Your largest cost, as suspected, is in push_back causing frequent reallocations as you append one character at a time. Why not search ahead, then append all of the data at once using QString::mid():

slova.insert(s_body.mid(beginPos, i - beginPos - 1));

Where beginPos holds the index of the start of the current substring. Instead of appending each character to current before it is inserted into slova, the copy happens all at once.
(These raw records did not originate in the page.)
Relaxed structures: P21/m TaS3(10-2) on Pm-3m HfRu(100)

1 cell of TaS3(10-2) on 6 of HfRu(100), with [010] along [010]; the film is strained by −3.8% and −4.8% in the plane and +3.4% along its normal. The learned potential PET-MAD placed the film on the substrate, for up to three pairs of terminations. DFT then relaxed up to 6 Å on each side of the interface, with the rest of the substrate held and the rest of the film rigid, and the same atoms of each slab alone.

The interface (24 Hf, 24 Ru, 36 S and 12 Ta atoms), relaxed in r2SCAN+rVV10:
96
Lattice="3.2194 0 0 0 19.3166 0 0 0 40.32" pbc="T T F"
Ru 1.609 1.605 7.108
Ru 1.609 4.825 7.108
Ru 1.609 8.044 7.108
Ru 1.609 11.264 7.108
Ru 1.609 14.483 7.108
Ru 1.609 17.703 7.108
Hf 0.001 3.216 8.409
Hf 0.001 6.435 8.409
Hf 0.001 9.654 8.409
Hf 0.001 12.874 8.409
Hf 0.001 16.093 8.409
Hf 0.001 19.313 8.409
Ru 1.611 1.608 10.125
Ru 1.611 4.827 10.125
Ru 1.611 8.046 10.125
Ru 1.611 11.266 10.125
Ru 1.611 14.485 10.125
Ru 1.611 17.705 10.125
Hf 0 0 11.663
Hf 0 3.219 11.663
Hf 0 6.439 11.663
Hf 0 9.658 11.663
Hf 0 12.878 11.663
Hf 0 16.097 11.663
Ru 1.608 1.602 13.324
Ru 1.609 4.812 13.301
Ru 1.609 8.028 13.269
Ru 1.608 11.275 13.311
Ru 1.608 14.493 13.321
Ru 1.608 17.715 13.323
Hf 3.217 0.022 14.934
Hf 3.217 3.202 14.902
Hf 3.217 6.409 14.935
Hf 3.217 9.626 14.877
Hf 3.217 12.859 14.906
Hf 3.217 16.101 14.898
Ru 1.606 8.017 16.365
Ru 1.606 4.763 16.519
Ru 1.606 11.233 16.496
Ru 1.606 17.743 16.536
Ru 1.606 1.668 16.615
Ru 1.606 14.46 16.563
Hf 3.214 3.483 18.14
Hf 3.214 12.965 18.123
Hf 3.213 0.012 18.213
Hf 3.212 9.168 18.163
Hf 3.212 16.217 18.178
Hf 1.6 6.429 18.61
S 1.603 11.141 18.99
S 1.6 8.482 20.132
S 1.602 15.943 20.108
S 1.602 0.008 20.206
S 3.209 5.267 20.19
S 3.213 12.904 20.911
Ta 3.211 10.328 20.99
Ta 3.211 17.584 21.153
S 1.596 3.885 22.53
S 3.208 8.317 22.738
S 1.6 10.923 22.741
Ta 1.603 13.606 22.746
S 3.213 15.445 22.83
S 1.601 17.928 22.883
Ta 3.206 5.676 22.964
S 3.205 1.304 23.076
Ta 1.599 9.055 24.548
S 3.212 13.023 24.469
Ta 1.595 2.347 24.607
S 1.597 6.544 24.603
S 3.205 0.505 25.006
S 3.205 4.101 25.201
S 3.209 10.632 25.656
S 1.597 17.08 25.974
S 3.209 8.613 26.437
S 1.6 15.067 26.755
S 1.595 2.332 27.189
S 1.593 5.937 27.46
Ta 3.204 4.068 27.799
Ta 3.208 16.614 27.849
S 3.207 19.132 27.829
S 1.595 12.557 27.94
S 1.594 5.083 29.366
Ta 1.596 0.658 29.541
S 3.209 14.743 29.631
S 1.599 17.284 29.609
Ta 3.208 12.089 29.69
S 3.206 2.526 29.848
S 1.598 10.202 29.791
S 3.204 7.669 30.365
S 3.206 0.083 31.283
S 1.596 12.847 31.425
Ta 1.598 15.417 31.388
Ta 1.596 8.797 31.903
S 3.205 6.887 32.274
S 3.208 16.953 32.525
S 3.207 10.147 32.995
S 3.208 14.945 33.225

The strained slab of P21/m TaS3(10-2) alone (36 S and 12 Ta atoms), relaxed in r2SCAN+rVV10:
48
Lattice="3.2194 0 0 0 19.3166 0 0 0 28" pbc="T T F"
S 1.591 10.641 6.965
S 1.591 15.397 7.214
S 1.592 8.639 7.694
S 1.591 18.695 7.885
Ta 3.201 16.781 8.303
S 3.201 12.749 8.736
Ta 3.201 10.19 8.807
S 1.591 6.237 8.96
S 1.591 17.956 9.805
S 1.59 3.784 10.363
Ta 1.592 13.529 10.441
S 3.201 15.425 10.433
S 3.201 8.337 10.609
S 1.591 10.887 10.565
Ta 3.2 5.655 10.703
S 3.199 1.197 10.85
S 3.201 13.052 12.208
Ta 1.589 2.246 12.403
S 1.591 6.509 12.415
Ta 1.592 9.034 12.369
S 3.199 0.374 12.761
S 3.199 4.007 13.001
S 3.202 10.582 13.453
S 1.589 17.03 13.771
S 3.202 8.563 14.235
S 1.592 15.017 14.552
S 1.588 2.283 14.987
S 1.586 5.887 15.258
Ta 3.197 4.019 15.596
Ta 3.2 16.564 15.647
S 3.2 19.083 15.627
S 1.588 12.508 15.737
S 1.587 5.034 17.164
Ta 1.589 0.609 17.338
S 3.202 14.694 17.429
S 1.591 17.234 17.407
Ta 3.201 12.039 17.488
S 3.199 2.476 17.646
S 1.591 10.152 17.589
S 3.197 7.619 18.163
S 3.198 0.034 19.08
S 1.589 12.798 19.223
Ta 1.591 15.367 19.185
Ta 1.588 8.747 19.7
S 3.198 6.838 20.072
S 3.201 16.904 20.323
S 3.199 10.098 20.793
S 3.2 14.896 21.023

The interface (24 Hf, 24 Ru, 36 S and 12 Ta atoms), relaxed in r2SCAN+rVV10:
96
Lattice="3.2194 0 0 0 19.3166 0 0 0 43.2" pbc="T T F"
Ru 1.609 1.605 7.418
Ru 1.609 4.825 7.418
Ru 1.609 8.044 7.418
Ru 1.609 11.264 7.418
Ru 1.609 14.483 7.418
Ru 1.609 17.703 7.418
Hf 0.001 3.216 8.719
Hf 0.001 6.435 8.719
Hf 0.001 9.654 8.719
Hf 0.001 12.874 8.719
Hf 0.001 16.093 8.719
Hf 0.001 19.313 8.719
Ru 1.611 1.608 10.435
Ru 1.611 4.827 10.435
Ru 1.611 8.046 10.435
Ru 1.611 11.266 10.435
Ru 1.611 14.485 10.435
Ru 1.611 17.705 10.435
Hf 0 0 11.973
Hf 0 3.219 11.973
Hf 0 6.439 11.973
Hf 0 9.658 11.973
Hf 0 12.878 11.973
Hf 0 16.097 11.973
Ru 1.61 1.599 13.632
Ru 1.61 4.819 13.621
Ru 1.61 8.037 13.611
Ru 1.61 11.262 13.614
Ru 1.61 14.48 13.623
Ru 1.61 17.703 13.641
Hf 0 3.225 15.184
Hf 0 6.443 15.23
Hf 0 9.652 15.196
Hf 0 12.852 15.225
Hf 0 16.066 15.204
Hf 0 19.31 15.197
Ru 1.61 4.819 16.849
Ru 1.61 8.032 16.778
Ru 1.61 11.235 16.836
Ru 1.61 14.454 16.847
Ru 1.61 17.701 16.817
Ru 1.61 1.611 16.879
Hf 0 0.045 18.404
Hf 0 3.349 18.388
Hf 0 9.559 18.442
Hf 0 15.909 18.45
Hf 0.001 12.745 18.528
Hf 3.219 6.419 18.601
S 1.61 17.671 19.414
S 1.609 8.04 19.884
S 0.001 11.132 20.549
S 3.218 4.647 20.557
S 0.001 14.421 20.588
Ta 1.608 6.31 21.454
Ta 1.611 12.753 21.492
S 1.613 16.926 22.338
S 3.218 6.915 23.062
Ta 0.003 15.324 23.157
S 0.001 12.816 23.321
S 1.596 4.013 24.581
S 1.613 15.275 24.929
S 1.596 1.968 25.349
S 1.593 8.767 25.34
S 1.593 12.037 26.081
Ta 3.205 3.542 26.418
S 3.203 6.11 26.393
Ta 3.203 10.14 26.444
S 1.595 18.984 26.572
S 1.592 11.25 27.99
S 1.595 16.585 27.968
Ta 1.593 6.841 28.111
S 1.596 4.22 28.189
S 3.206 1.732 28.268
Ta 3.204 18.429 28.343
S 3.204 8.682 28.482
S 3.202 14.015 28.461
S 3.202 6.282 29.869
Ta 1.595 2.465 30.016
Ta 1.593 15.016 30.037
S 1.593 19.25 30.056
S 3.203 13.143 30.359
S 3.204 16.742 30.665
S 3.206 4.042 31.098
S 1.586 10.105 31.545
S 3.204 2.012 31.861
S 1.588 8.169 32.241
S 1.592 14.928 32.625
S 1.59 18.542 32.93
Ta 3.201 16.662 33.278
Ta 3.198 9.684 33.444
S 3.204 12.195 33.407
S 1.591 17.762 34.844
Ta 1.596 13.17 35.069
S 1.591 9.671 35.185
S 3.204 15.051 35.312
S 3.199 12.377 36.662

The strained slab of P21/m TaS3(10-2) alone (36 S and 12 Ta atoms), relaxed in r2SCAN+rVV10:
48
Lattice="3.2194 0 0 0 19.3166 0 0 0 30.24" pbc="T T F"
S 1.585 11.188 6.783
S 1.586 8.515 8.032
S 3.194 13.896 8.153
Ta 3.195 10.381 8.366
S 3.197 5.815 8.473
Ta 1.585 13.885 9.907
Ta 1.586 6.915 10.032
S 1.585 11.383 10.017
S 3.195 5.033 10.386
S 3.195 8.679 10.682
S 3.195 15.43 11.074
S 1.588 2.286 11.46
S 3.194 13.518 11.828
S 1.588 0.266 12.225
S 1.585 6.864 12.646
S 1.585 10.481 12.978
Ta 3.197 1.834 13.305
S 3.196 4.363 13.269
Ta 3.195 8.6 13.287
S 1.587 17.331 13.468
S 1.587 14.922 14.847
S 1.584 9.587 14.87
Ta 1.585 5.179 14.99
S 3.199 0.07 15.148
S 1.589 2.558 15.068
Ta 3.196 16.766 15.222
S 3.195 12.352 15.34
S 3.196 7.02 15.361
S 3.194 4.62 16.749
Ta 1.588 0.802 16.895
Ta 1.586 13.353 16.917
S 1.586 17.588 16.935
S 3.195 11.48 17.239
S 3.196 15.079 17.545
S 3.198 2.379 17.977
S 1.579 8.443 18.424
S 3.197 0.349 18.74
S 1.58 6.507 19.121
S 1.585 13.266 19.504
S 1.582 16.879 19.809
Ta 3.193 15 20.157
Ta 3.191 8.022 20.323
S 3.197 10.532 20.287
S 1.584 16.099 21.724
Ta 1.588 11.507 21.948
S 1.583 8.008 22.065
S 3.197 13.389 22.191
S 3.191 10.715 23.541

The interface (24 Hf, 24 Ru, 36 S and 12 Ta atoms), relaxed in r2SCAN+rVV10:
96
Lattice="3.2194 0 0 0 19.3166 0 0 0 40.32" pbc="T T F"
Hf 0.003 0.003 7.145
Hf 0.003 3.223 7.145
Hf 0.003 6.442 7.145
Hf 0.003 9.661 7.145
Hf 0.003 12.881 7.145
Hf 0.003 16.1 7.145
Ru 1.61 1.608 8.684
Ru 1.61 4.827 8.684
Ru 1.61 8.047 8.684
Ru 1.61 11.266 8.684
Ru 1.61 14.486 8.684
Ru 1.61 17.705 8.684
Hf 0.003 0 10.372
Hf 0.003 3.219 10.372
Hf 0.003 6.439 10.372
Hf 0.003 9.658 10.372
Hf 0.003 12.878 10.372
Hf 0.003 16.097 10.372
Ru 1.61 1.61 11.974
Ru 1.61 4.829 11.974
Ru 1.61 8.049 11.974
Ru 1.61 11.268 11.974
Ru 1.61 14.487 11.974
Ru 1.61 17.707 11.974
Hf 3.219 3.239 13.592
Hf 3.219 6.442 13.632
Hf 3.219 9.639 13.596
Hf 3.219 12.889 13.556
Hf 3.219 19.313 13.59
Hf 3.219 16.101 13.654
Ru 1.609 1.647 15.142
Ru 1.609 11.221 15.118
Ru 1.609 4.876 15.16
Ru 1.609 8.044 15.183
Ru 1.609 14.498 15.175
Ru 1.609 17.685 15.234
Hf 3.219 12.752 16.676
Hf 3.219 0.073 16.772
Hf 3.218 3.279 16.805
Hf 3.219 6.495 16.942
Hf 3.218 9.629 16.859
Hf 3.218 16.081 16.989
Ru 1.609 14.04 18.142
Ru 1.609 4.805 18.206
Ru 1.608 1.659 18.312
Ru 1.609 8.224 18.321
Ru 1.608 11.205 18.426
Ru 1.609 18.105 18.373
S 1.608 15.978 19.292
S 1.607 3.392 20.02
S 1.608 12.905 20.112
S 1.607 0.252 20.186
S 1.607 9.711 20.298
Ta 3.218 14.62 20.82
Ta 3.217 1.861 21.134
S 3.219 17.043 21.475
Ta 3.217 9.54 22.257
S 1.607 7.683 22.429
S 3.218 12.228 22.623
S 1.607 2.457 22.812
S 1.608 14.815 22.766
S 3.215 5.156 23.025
Ta 1.609 17.464 23.26
S 3.218 19.306 23.29
S 1.607 10.238 24.027
Ta 1.608 12.744 24.474
Ta 1.605 6.157 24.612
S 3.215 4.28 24.907
S 3.219 16.658 24.874
S 3.215 7.856 25.277
S 3.218 14.245 25.642
S 1.606 1.375 25.959
S 3.218 12.225 26.423
S 1.609 18.679 26.74
S 1.605 5.944 27.175
S 1.603 9.549 27.446
Ta 3.217 0.91 27.835
S 3.216 3.428 27.815
Ta 3.213 7.681 27.784
S 1.605 16.169 27.925
S 1.604 8.696 29.352
Ta 1.605 4.27 29.526
S 1.608 1.579 29.595
S 3.219 18.356 29.617
Ta 3.217 15.701 29.676
S 3.216 6.138 29.834
S 1.608 13.814 29.777
S 3.213 11.281 30.351
S 3.215 3.696 31.268
S 1.605 16.46 31.411
Ta 1.607 19.029 31.373
Ta 1.605 12.409 31.889
S 3.214 10.5 32.26
S 3.217 1.249 32.511
S 3.216 13.76 32.981
S 3.217 18.558 33.211
Hf 10.641 -8.942 -5.05
Hf 8.032 -6.253 -5.009
Hf 5.411 -3.87 -5.029
Hf 13.288 -1.378 -4.864
Hf 8.058 -1.178 -4.912
O 10.031 -1.954 -4.681
Hf 11.151 -3.691 -4.587
O 9.293 -9.893 -3.783
O 14.462 -9.737 -3.794
O 6.673 -5.222 -3.814
O 14.578 -4.868 -3.814
O 9.326 -4.819 -3.846
O 6.651 -0.186 -3.791
O 11.903 -0.201 -3.804
O 11.971 -5.348 -3.667
O 6.011 -7.891 -3.292
O 11.199 -7.92 -3.221
O 8.621 -7.222 -3.214
O 13.86 -7.18 -3.244
O 5.933 -2.877 -3.232
O 3.341 -2.03 -2.949
O 8.374 -2.007 -2.913
Hf 10.279 -1.199 -2.569
Hf 7.727 -8.923 -2.528
Hf 12.97 -8.855 -2.536
Hf 5.116 -6.23 -2.546
Hf 10.346 -6.184 -2.54
Hf 7.727 -3.87 -2.535
O 11.068 -3.106 -2.542
Hf 5.145 -1.139 -2.476
Hf 13.024 -3.822 -2.437
O 9.154 -9.814 -1.263
O 14.393 -9.845 -1.286
O 6.529 -5.249 -1.29
O 3.956 -4.855 -1.277
O 9.115 -4.83 -1.292
O 1.262 -0.236 -1.285
O 6.524 -0.162 -1.263
O 11.791 -5.282 -1.228
O 7.186 -7.913 -0.719
O 12.451 -7.866 -0.732
O 4.586 -7.214 -0.744
O 9.799 -7.134 -0.697
O 7.214 -2.923 -0.696
O 4.623 -2.101 -0.645
O 9.84 -2.076 -0.592
O 2.058 -2.96 -0.449
Hf 10.711 -8.79 -0.065
Hf 10.674 -3.846 -0.106
Hf 5.44 -8.919 -0.014
Hf 8.032 -6.196 -0.005
Hf 13.344 -6.189 -0.017
Hf 5.446 -3.855 -0.032
Hf 8.084 -1.198 -0.044

A periodic cell (Hf32KO64, charge -2, net moment 1 μB), relaxed in HSE06:
97
Lattice="10.4923 0 0 5.2462 -10.0601 0 5.2462 0 -10.1175" pbc="T T T"
Hf 15.891 -8.897 -10.061
Hf 13.283 -6.165 -10.077
Hf 18.546 -6.23 -10.112
Hf 10.667 -8.868 -10.049
Hf 10.549 -3.762 -9.992
Hf 15.954 -3.808 -10.046
O 17.113 -5.277 -8.863
O 19.763 -9.82 -8.782
O 11.93 -5.243 -8.792
O 9.345 -5.03 -8.825
O 14.559 -4.798 -8.783
O 8.778 -2.607 -8.791
O 6.691 -0.188 -8.813
O 11.967 -0.169 -8.837
O 9.255 -0.016 -8.821
O 11.189 -7.864 -8.287
O 8.539 -7.219 -8.264
O 13.845 -7.179 -8.327
O 11.271 -2.895 -8.269
O 6.137 -2.784 -8.32
O 13.808 -2.175 -8.265
O 16.391 -7.945 -8.23
Hf 7.752 -4.074 -7.582
Hf 12.963 -3.871 -7.566
Hf 18.197 -8.875 -7.534
Hf 10.345 -6.241 -7.506
Hf 15.55 -6.23 -7.547
Hf 10.522 -1.173 -7.547
Hf 4.975 -1.146 -7.544
Hf 12.92 -8.746 -7.427
Hf 7.795 -1.382 -7.345
O 14.411 -9.839 -6.354
O 9.025 -9.872 -6.271
O 6.465 -5.349 -6.295
O 11.709 -5.201 -6.282
O 9.078 -4.943 -6.262
O 14.35 -4.827 -6.274
O 6.334 -0.026 -6.347
O 11.727 -0.198 -6.244
O 9.69 -2.389 -6.119
O 7.028 -2.964 -5.995
O 12.385 -2.834 -5.77
O 7.135 -7.912 -5.704
O 12.362 -7.781 -5.703
O 9.736 -7.215 -5.721
O 14.97 -7.2 -5.741
O 4.502 -2.147 -5.732
Hf 5.461 -3.83 -5.068
Hf 10.619 -3.824 -5.084
Hf 10.646 -8.86 -4.976
Hf 15.833 -8.92 -5.014
Hf 7.989 -6.225 -4.983
Hf 13.286 -6.134 -4.975
Hf 13.25 -1.155 -5.006
K 8.022 -1.391 -4.59
O 9.192 -9.789 -3.774
O 6.613 -5.171 -3.759
O 11.867 -5.136 -3.771
O 14.51 -4.775 -3.747
O 9.216 -4.71 -3.74
O 11.883 -0.135 -3.748
O 11.74 -10.031 -3.64
O 14.605 -9.73 -3.574
O 6.035 -2.755 -3.314
O 11.116 -2.742 -3.341
O 5.968 -7.79 -3.234
O 11.203 -7.727 -3.205
O 8.559 -7.109 -3.165
O 13.793 -7.119 -3.178
O 3.318 -2.121 -3.236
Hf 5.09 -1.085 -2.569
Hf 12.945 -8.852 -2.469
Hf 7.664 -8.815 -2.513
Hf 5.066 -6.148 -2.487
Hf 10.305 -6.115 -2.478
Hf 12.923 -3.813 -2.537
Hf 7.635 -3.82 -2.368
O 8.554 -2.062 -2.404
Hf 10.344 -1.106 -2.385
O 9.122 -9.779 -1.26
O 6.402 -5.166 -1.208
O 11.706 -5.174 -1.245
O 3.775 -4.801 -1.222
O 9.083 -4.774 -1.175
O 6.468 -0.193 -1.194
O 1.251 -0.1 -1.227
O 14.351 -9.768 -1.137
O 12.337 -2.788 -0.861
O 4.577 -2.156 -0.884
O 12.375 -7.891 -0.654
O 7.153 -7.822 -0.694
O 4.537 -7.189 -0.696
O 9.806 -7.159 -0.662
O 7.111 -2.925 -0.515
O 9.956 -2.011 -0.396
Hf 2.851 -1.188 -0.12
Hf 8.075 -1.201 -0.036

Si 2.115 6.365 8.543
Si 3.667 1.329 8.612
Si 7.96 3.932 8.593
O 4.771 2.489 8.988
O 0.726 6.587 9.296
Si 9.902 7.466 9.534
O 5.769 6.822 9.736
O 8.971 0.778 9.828
O 3.153 6.481 9.825
O 2.883 0.815 9.969
O 8.358 3.982 10.139
O 10.036 8.883 10.303
O 8.855 6.551 10.368
Si 5.031 3.005 10.511
O 4.661 4.537 10.522
Si 4.539 6.15 10.57
Si 9.402 10.217 10.963
Si 9.106 5.082 11.068
O 6.373 2.595 11.286
O 0.115 4.79 11.386
Si 2.77 1.227 11.546
O 4.083 2.209 11.648
O 0.033 0.372 11.9
O 1.611 2.285 12.032
O 8.167 10.005 11.982
O 4.927 6.579 12.057
O 8.189 5.134 12.441
O 2.785 -0.001 12.606
Si 0.377 1.576 12.902
O 5.564 0.094 12.964
Mo 5.779 1.816 13.023
Hf 6.65 6.374 13.093
O 9.842 2.739 13.217
Ho 1.013 4.534 13.26
O 7.029 8.27 13.426
O 9.673 8.499 13.405
Si 8.293 9.319 13.466
O 7.407 2.011 13.662
O 6.078 4.411 13.716
O 0.905 6.532 13.699
O 3.165 4.447 13.837
Hf 8.243 3.799 14.246
Si 2.245 10.322 14.205
O 1.096 1.002 14.251
O 4.734 2.311 14.31
Si 0.294 7.817 14.371
O 1.483 8.934 14.534
O 5.247 6.661 14.578
Mo 4.584 4.964 14.732
O 8.01 10.124 14.822
O 7.892 5.92 14.88
Ho 5.59 9.349 14.871
O 10.071 4.315 15.023
O 3.559 10.411 15.152
O 3.136 6.156 15.791
O 9.964 7.437 15.758
O 7.711 3.11 16.041
Si 8.611 6.618 16.201
O 5.966 0.368 16.319
O 4.962 4.349 16.312
O 4.837 8.217 16.619
O 10.152 1.977 16.706
Ho 8.036 0.939 16.799
Mo 10.276 3.817 16.843
O 1.411 4.176 16.843
O 7.553 7.609 16.96
Hf 4.192 0.936 17.131
O 8.902 5.274 17.147
Mo 3.453 7.094 17.22
O 2.243 1.142 17.297
O 2.151 8.301 17.361
Ho 6.677 3.996 17.827
O 4.758 2.553 18.266
Hf 6.307 8.533 18.297
O 2.828 5.964 18.535
O 4.512 9.99 18.495
O 10.024 10.084 18.479
Hf 0.861 1.409 18.624
O 5.053 6.849 18.563
O 7.376 10.233 18.604
O 7.726 2.385 18.677
O 10.238 3.357 18.718
O 10.211 6.902 18.715
Hf 0.82 8.487 18.984
O 7.654 4.906 19.618
O 2.045 2.596 19.718
O 1.731 10.376 19.674
O 7.564 8.046 19.837
Hf 3.862 2.907 20.082
Hf 8.848 3.232 20.148
Hf 8.901 6.471 20.11
Hf 8.727 9.956 20.076
Hf 3.848 6.592 20.213
O 2.392 8.027 20.183
Hf 3.546 9.883 20.276
O 9.668 1.288 20.564
O 4.581 4.736 20.641
O 4.561 1.167 20.732
O 4.861 8.324 20.709
O 10.02 8.447 20.696
O 9.959 4.849 20.793
O 3.505 3.028 22.338
O 8.759 3.046 22.337
O 3.51 6.517 22.344
O 8.762 6.546 22.336
O 3.504 10.041 22.347
O 8.757 10.035 22.345
O 0.782 3.039 22.539
O 6.034 3.037 22.525
O 0.789 6.54 22.536
O 6.035 6.534 22.527
O 6.029 10.038 22.541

After copying a substring, search ahead for the next valid (not a separator) character and set beginPos equal to that index.

In (rough) code:

QString s_body = ...
//beginPos tells us the index of the current substring we are working 
//with. -1 means the previous character was a separator
int beginPos = -1;
for (...) {
    //basically your if statement provided in the question as a function
    if (isSeparator(s_body[i])) {
         //ignore double white spaces, etc.
         if (beginPos != -1) {
             mutex.lock();
             slova.insert(s_body.mid(beginPos, i - beginPos - 1));
             mutex.unlock();
         }
    } else if (beginPos == -1)
        //if beginPos is not valid and we are not on a separator, we 
        //are at the start of a new substring.
         beginPos = i;
}

This approach will drastically reduce your overhead in heap allocations and eliminate QString::push_back() calls.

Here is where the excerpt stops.